How to use 7-bit escape sequences

I want to color a string written out to standard output on Linux.
How do I write the octal byte 033 in string literals?

The Rust Reference has the following statement, but I'm not sure what it means.

Is \x used for both hexadecimal and octal escape sequences?
If so, how does it distinguish between 33 in octal and 33 in hexadecimal?

7-bit escapes

The escape sequence consists of \x followed by an octal digit then a hexadecimal digit.

Literal expressions - The Rust Reference

Rust doesn't support octal literal specification; a 7-bit escape is still specified in hexadecimal, it's just that the first nibble has to be limited to 0-7, instead of being 0-F.

You'll need to specify the byte in hexadecimal - octal 33 is hexadecimal 1b, so \x1b for this literal.

7 Likes

I use the coloured crate to do that: colored - Rust

3 Likes

There's also nu_ansi_term or ansiconst if you want more than just colouring from your ANSI terminal codes.

1 Like

I'm confused. "An octal digit followed by a hexadecimal digit" is very obviously not the same as "two octal digits or two hexadecimal digits", which is what your interpretation would imply. How could the documentation possibly mean that?

I seems like the '7 bit escape' thing is just an '8 bit escape' where the first digit is 0-7.
I don't see the purpose in having such a thing.

7-bit escapes are used in Unicode string and character literals, where they map to the subset of Unicode scalar values that are are identical to ASCII and can be represented as single bytes in UTF-8. For USVs outside that range, you must use Unicode escape sequences like \u{FF}.

8-bit escapes are used in byte and byte strings literals (which are not UTF-8, so can contain arbitrary u8 values).

2 Likes

I forgot to mention why this difference is enforced. One possible reason is that removing the b from a byte string literal (like b"\x41\x42") to turn it into a Unicode string literal (like "\x41\x42") will result in a string whose UTF-8 representation exactly matches the original byte string, or a compile-time error if that is not possible.

That is, it ensures that various types of literals that look the same are guaranteed to have the same in-memory representation.

3 Likes

The escape sequence consists of \x followed by an octal digit then a hexadecimal digit.

I think this documentation is needlessly confusing because base 8 isn't used here.

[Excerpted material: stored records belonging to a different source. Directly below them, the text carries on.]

Estimated by a model fitted to DFT

ML-estimated r²SCAN+rVV10 predicts that La(001) on ZnAl2O4(001) (spinel structure) (remark: this method failed a lab check: a work of adhesion's change between two substrates) has a work of separation of 1.7 J/m².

Estimated by a model fitted to DFT

{"compound": "tetragonal zirconium dioxide", "system": "V_Zr-mediated Ge_Zr diffusion, net charge -4", "method": "ML-predicted HSE06", "migration barrier [eV]": 2.93}
{"compound": "rock-salt tantalum carbide", "system": "V_Ta-mediated Si_Ta diffusion", "method": "ML-predicted r²SCAN", "migration barrier [eV]": 4.75}
{"compound": "Ge", "space_group": "Fd-3m", "system": "Mo migration by the interstitial mechanism, diamond-cubic, charge +2", "method": "ML-HSE06", "migration barrier [eV]": 1.14}
{"compound": "silicon", "system": "V_Si-mediated Ta_Si diffusion, net charge 0", "method": "ML-r²SCAN", "migration barrier [eV]": 2.32}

It should just say two hexadecimal digits, and that the number must be in the range 0x00 - 0x7f.

3 Likes

I think it depends where it's documenting this.

If it's part of the lexer, it's just writing out the regex x[0-7][a-fA-F0-9] in English, and talking about the individual USVs in the source code is the correct approach in the lexer.

Note that for the value the same section describes it as

is the result of interpreting the final two characters in the escape sequence as a hexadecimal integer

which sounds more like what you're talking about.

This is the reference, so it's phrased for that, and that's very different from how I'd informally describe it to people.

Also, the page clarifies

In the definitions of escapes below:

  • An octal digit is any of the characters in the range [0-7].
  • A hexadecimal digit is any of the characters in the ranges [0-9], [a-f], or [A-F].
5 Likes

OK so my proposed definition matches this: two hexadecimal digits in the range 00..=7f. What's wrong with that? I don't see what is informal about that, it's just as formal.

Imagine if the range was from \x00 to \x6c for some reason. How would you describe that? Clearly just specifying the range is both more general and cleaner.

Imagine there was a token that was required to be a decimal number between 00 and 39, would it be better to say "one quaternary digit and one decimal digit, whose value is computed by reinterpreting the quaternary digit as a decimal digit", or would it be better to simply say "a two-digit number in the range 0..=39"? The latter is equally formal, and much shorter and clearer.

Unicode escapes also have a limited range, the lexer has to reject numbers bigger than \u{10ffff}, and yet the grammar and its English description don't specify the range using regexes, it just says "up to 6 digits".

1 Like

There's a bunch of open conversations about exactly what the lexer should accept in which positions. For example, '\u{AA0000}' is clearly not semantically valid, but it's possible that it might be lexically valid, either to a proc macro or as an ignored tt.

So from the perspective of the reference, I still want both "this is the regex that you should put in your tokenizer" that does talk in terms of the individual characters.

From the perspective of

There's an important lexical choice to make there. If that was the range, is \x6d valid inside a cfg(FALSE) or not? Is it legal to call ignore_one_tt!('\x6d'); because the lexer doesn't care, even if let c = '\x6d'; has to fail?

As a programmer, I almost certainly don't care. But the reference has to describe such things.

Ha, in the reference it's exactly the reverse of what you want.

In the section about Tokens it says exactly what I suggested:

A 7-bit code point escape starts with U+0078 (x ) and is followed by exactly two hex digits with value up to 0x7F

In the section about Expressions it says:

The escape sequence consists of \x followed by an octal digit then a hexadecimal digit.

But my point is that a description of the form "exactly two hex digits with value up to 0x7F" is exactly equivalent to the regex [0-7][a-fA-F0-9]. So it's described properly either way. Regexes aren't the only way to define tokens.

Sure, in the formal grammar you can use a regex instead, but we're talking about the part in English.

If it's unclear what happens under cfg(FALSE) or in macros, then switching from one way of describing it to the other doesn't clarify it because the two definitions are equivalent. So that's a separate issue.

1 Like